Investigation Into Military Plane Crash Continues

Aired March 4, 2001 - 7:00 a.m. ET

THIS IS A RUSH TRANSCRIPT. THIS COPY MAY NOT BE IN ITS FINAL FORM AND MAY BE UPDATED.

KYRA PHILLIPS, CNN ANCHOR: We begin this hour in a rain soaked field in central Georgia. There investigators are converging this morning on the wreckage of a military transport plane. The twin engine, C-23 Sherpa slammed into a field yesterday morning killing 18 Air National Guard members and three Army personnel piloting the plane. CNN National Correspondent Mike Boettcher has the latest and joins us live -- Mike.

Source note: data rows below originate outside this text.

Simulation summary

[optB88-vdW//rev-vdW-DF2] bond scission of adsorbed CH₂CH that gives CH₂C* and H* on ruthenium (101̄5) (remark: the same calculation in rev-vdW-DF2 missed its lab check): activation barrier from the adsorbed reactant = 0.22 eV
[RPBE//rev-vdW-DF2] bond scission of adsorbed RhCl(CO) that gives Rh(CO)* and Cl* on rhodium (111): activation barrier from the adsorbed reactant = 0.47 eV
[optB88-vdW//rev-vdW-DF2] cleavage of hydrogen from surface-bound CF₃CHCHC(CF₃)O, with CF₃CCHC(CF₃)O and H both staying adsorbed, on θ-CuAl₂(001) terminated by aluminum (remark: the same calculation in rev-vdW-DF2 missed its lab check): activation barrier from the adsorbed reactant = 1.47 eV, energy of the transition state relative to the gas-phase reactant = -2.06 eV
[rev-vdW-DF2] the reaction C2H2* → CHC* + H* on Mo(110) precovered with 10.7 O per nm², 1.12 nm² cell (remark: this method missed its lab check on clean surfaces' barriers; the layer has a lower arrangement that the search missed; the layer rearranges into a higher form than its reference, and a lower one may exist): activation barrier from the adsorbed reactant = 1.52 eV, energy of the transition state less that on the clean surface, both relative to the gas = 1.11 eV
[optB88-vdW//rev-vdW-DF2] bond scission of adsorbed CH₃I that gives CH₃* and I* on tungsten (110) (remark: the same calculation in rev-vdW-DF2 missed its lab check): activation barrier from the adsorbed reactant = 0.30 eV, energy of the transition state relative to the gas-phase reactant = -0.90 eV
[optB88-vdW//rev-vdW-DF2] the reaction CH3NH* → CH3N* + H* on Al/Ir-terminated IrAl(110) (remark: the same calculation in rev-vdW-DF2 missed its lab check): activation barrier from the adsorbed reactant = 0.90 eV
[rev-vdW-DF2] Ir(111): cyclo[CCH₂CH₂CHCCHCH₂CH]* → cyclo[CCCH₂CH₂CCHCH₂CH]* + H* (remark: this method missed its lab check): activation barrier from the adsorbed reactant = 0.32 eV
[r2SCAN+rVV10//rev-vdW-DF2] bond cleavage in CH₃NCH* yielding CH₃N* and CH* on a hexagonal MoSi₂(101̄1) surface terminated by Si atoms (remark: the same calculation in rev-vdW-DF2 missed its lab check; the barrier may be too low, as DFT didn't follow the whole path): activation barrier from the adsorbed reactant = 1.19 eV
[rev-vdW-DF2] surface reaction CH₃NCH(ad) → CH₃N(ad) + CH(ad) on Si-terminated TiSi₂(021) (C49 phase, axis order a < c < b) (remark: this method missed its lab check): activation barrier from the adsorbed reactant = 0.67 eV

MIKE BOETTCHER, CNN NATIONAL CORRESPONDENT: Well, good morning. The crash site is about a mile away from us behind this roadblock set up by the local sheriff's office at the request of the military. Overnight units from the Army and the Air Force set up an area around the crash site trying to secure it. Frankly, it was horrific weather here last night -- blinding rain, high winds. There were tornado warnings. And that was the kind of bad weather that this aircraft was flying through.

Now eyewitnesses say that the crash site is very compact, that the plane's area of crash is about a quarter mile only. All the debris scattered in a debris field only about that large. The plane was in route through all of this bad weather from Hurlburt Field in Florida to Oceana Naval Air Station in Virginia when it went down at about 10:00 to 11:00 yesterday morning.

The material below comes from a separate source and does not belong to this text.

Simulation summary

DFT-LDA run on bilayer SnS2 in antiparallel alignment as it slides from the AbC AcB to the AbC BaC configuration, layers pressed together at 4 GPa, registry given from bottom to top, anions as capital letters (remark: the same calculation in r2SCAN+rVV10 missed its lab check) finished: FK-model width of a shear domain boundary = 1.90 nm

Now, later on this morning, investigators from the National Transportation Safety Board, the Army Safety Center in Fort Rucker, Alabama and the FAA will converge here to begin the investigation. Eyewitnesses have already given them some clues. They said they heard a plane in trouble. One of those eyewitnesses was Gay Possey.

(BEGIN VIDEO CLIP)

GAY POSSEY, WITNESS: I stepped inside the -- devil and I heard this airplane. And it sounded like it was extremely low. And that it was going extremely fast and getting faster. And it was making sort of a whistling sound. And I was just thinking that -- you know, that something was wrong.

(END VIDEO CLIP)

BOETTTCHER: The weather is better this morning. That should aid investigators. Certainly they'll be looking at the weather as a factor. Gay Possey who you just saw there said that a piece of the wing fell about a hundred yards from her home. She said the debris was coming off the plane before it crashed. She went to the site and said there was a huge explosion. There was a lot of fire. And she saw no way anyone could survive the crash -- Kyra.

PHILLIPS: All right, Mike Boettcher. Thank you. We'll continue to follow the investigation.